The EFSD will support those investments through a guarantee, as well as through two existing programs that use EU funds to attract greater investment in development projects — a process known as “blending.”
The EFSD Guarantee will underwrite loans, guarantees, or “any other form of funding or credit enhancement” offered by certain trusted institutions, such as development banks, to governments or private companies investing in development projects in Africa or countries in the EU’s southern and eastern neighborhood. Local or foreign firms — including micro, small, and medium-sized businesses — may all seek support under the fund through these trusted institutions, provided they can show their projects meet a set of public-interest criteria.
Unlike the World Bank’s Multilateral Investment Guarantee Agency, the EFSD Guarantee will cover a wide range of commercial risks, and not just political ones. For example, according to an EU source, the European Commission could ensure that a wind farm investor would get the guaranteed part of their money back, regardless of the electricity distribution company going bankrupt, or changes in the law or energy prices.

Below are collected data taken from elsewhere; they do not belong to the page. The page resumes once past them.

Calculated properties

1. Ta2W2Mo3 (space group C2/m), -0.8% biaxial strain in the (001) plane: DFT (r2SCAN) unit cell dimension a 18.17 Å, b-axis lattice constant 4.481 Å, unit cell dimension c 2.806 Å, D_calc 14.87 g cm⁻³, mean distance to the closest neighbouring atom 2.732 Å, minimum distance from Ta to its nearest neighbors 2.730 Å
2. trigonal ordered InAs0.5Sb0.5 (space group P3m1): DFT-PBEsol unit cell dimension a 4.449 Å, unit cell dimension c 7.327 Å, D_calc 5.637 g cm⁻³, mean distance to the closest neighbouring atom 2.689 Å
3. orthorhombic InI (space group Cmcm), at p = 6 GPa: DFT (r2SCAN) unit cell dimension a 4.633 Å, b-axis lattice constant 12.00 Å, unit cell dimension c 4.418 Å, D_calc 6.534 g cm⁻³, mean distance to the closest neighbouring atom 3.114 Å, minimum distance from I to its nearest neighbors 3.114 Å [observed: InI (Cmcm): a = 4.763, b = 12.781, c = 4.909 Å (diffraction, on the paper's own axes); InI (Cmcm) at ambient pressure: density 5.32 g/cm³]
4. tetragonal RuCoNi2Si8 (space group P4mm), biaxially strained by +1% in the (001) plane: DFT-PBE unit cell dimension a 3.874 Å, unit cell dimension c 10.98 Å, D_calc 5.058 g cm⁻³, mean distance to the closest neighbouring atom 2.346 Å, minimum distance from Si to its nearest neighbors 2.303 Å, maximum distance from Si to its first-shell neighbors 3.006 Å
5. WMo3S7Te (space group P3m1), -2% biaxial strain in the (0001) plane: PBE+D3(BJ) unit cell dimension a 3.125 Å, unit cell dimension c 24.78 Å, D_calc 6.526 g cm⁻³, mean distance to the closest neighbouring atom 2.418 Å, minimum distance from Te to its nearest neighbors 2.695 Å, maximum distance from Te to its first-shell neighbors 2.695 Å
6. trigonal CoCuAl3 (space group P3m1), biaxially strained by -2% in the (11-20) plane: DFT-PBEsol unit cell dimension a 3.991 Å, unit cell dimension c 4.798 Å, D_calc 5.025 g cm⁻³, mean distance to the closest neighbouring atom 2.367 Å, minimum distance from Al to its nearest neighbors 2.335 Å, maximum distance from Al to its first-shell neighbors 3.061 Å
7. rhombohedral PbSiP2 (space group R3m), biaxially strained by -0.8% in the (0001) plane: PBE+D3(BJ) unit cell dimension a 3.704 Å, D_calc 4.921 g cm⁻³, mean distance to the closest neighbouring atom 2.338 Å, minimum distance from P to its nearest neighbors 2.192 Å, maximum distance from P to its first-shell neighbors 2.335 Å, relative change in the (0001) interplanar spacing 0.096 %
8. monoclinic PdTeSe (space group P21/c), [001] axis strained uniaxially by -0.8%: DFT-PBE unit cell dimension a 6.796 Å, b-axis lattice constant 6.358 Å, unit cell dimension c 6.445 Å, D_calc 7.467 g cm⁻³, mean distance to the closest neighbouring atom 2.587 Å, minimum distance from Te to its nearest neighbors 2.669 Å
9. BaCaW2O8 (space group I-4), at 15 GPa: DFT (r2SCAN) unit cell dimension a 5.261 Å, unit cell dimension c 11.14 Å, D_calc 7.247 g cm⁻³, mean distance to the closest neighbouring atom 1.888 Å
10. trigonal GaAl2Sb3 (space group P3m1): DFT-PBE unit cell dimension a 4.395 Å, unit cell dimension c 10.76 Å, D_calc 4.508 g cm⁻³, mean distance to the closest neighbouring atom 2.690 Å
11. hexagonal BaGdSi4N7 (space group P63mc): PBE+U unit cell dimension a 6.128 Å, unit cell dimension c 9.989 Å
12. monoclinic Ti2Ni2GeSi3 (space group Pm), [100] axis strained uniaxially by +2%: DFT-PBE unit cell dimension a 6.029 Å, b-axis lattice constant 2.879 Å, unit cell dimension c 6.538 Å, D_calc 5.413 g cm⁻³, mean distance to the closest neighbouring atom 2.430 Å, minimum distance from Ni to its nearest neighbors 2.311 Å
13. orthorhombic HfZr2TiO8 (space group C222), biaxially strained by -3% in the (001) plane: DFT-PBEsol unit cell dimension a 5.393 Å, b-axis lattice constant 10.08 Å, unit cell dimension c 5.771 Å, D_calc 5.684 g cm⁻³, mean distance to the closest neighbouring atom 1.996 Å, minimum distance from Ti to its nearest neighbors 1.956 Å
14. trigonal RuNi2Si6 (space group P-3m1): DFT-PBEsol unit cell dimension a 3.853 Å, unit cell dimension c 9.523 Å, D_calc 5.249 g cm⁻³, mean distance to the closest neighbouring atom 2.346 Å
15. L10 FePd: DFT-PBEsol unit cell dimension a 2.663 Å, unit cell dimension c 3.710 Å, D_calc 10.24 g cm⁻³, mean distance to the closest neighbouring atom 2.643 Å [observed: a = 2.73, c = 3.73 Å (L1_0, small primitive tetragonal cell)]
16. tetragonal NaLiSc2Te4 (space group P4/mmm): DFT-PBE unit cell dimension a 6.030 Å, unit cell dimension c 5.851 Å, D_calc 4.920 g cm⁻³, mean distance to the closest neighbouring atom 2.925 Å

A representative of the commission also told Devex it would continue using trusted institutions such as the European Bank for Reconstruction and Development and the European Investment Bank, alongside member states’ bilateral development banks, but that it was open to working directly with private finance institutions under certain conditions in the future.
The guarantee is just one aspect of the EFSD, which will also take over the running of the pre-existing Neighbourhood Investment Facility and Africa Investment Facility. These facilities use blended finance. Depending on the project, this can mean an investment grant (money given to a company or government to cover part of the cost of a project); interest rate subsidy (money paid to a development bank so it will lend to a company or government at a lower rate); technical assistance (such as paying to send experts to assess the viability of a project and suggest improvements); risk capital (buying a stake in a company working on a project with the aim of helping it attract more funding); or a guarantee (promising to pay a development bank back if a project fails for the reasons covered by the guarantee, leaving a company or government unable to pay back the loan).
As an example, under a previous blending operation, the EU contributed 45 million euros of grants and technical support to the WATSAN sanitation project around Lake Victoria. This reduced the cost for the financial institutions behind the project, including the EIB and German (KfW) and French (AfD) development banks, which invested a total of 404 million euros.
The EFSD’s governing regulation envisages the fund working as a “one-stop-shop, receiving financing proposals from financial institutions and public or private investors, and delivering a wide range of financial support.”
It is accompanied by two other pillars in the External Investment Plan: technical assistance to help partner countries attract investors; and policy dialogue to foster a conducive business environment.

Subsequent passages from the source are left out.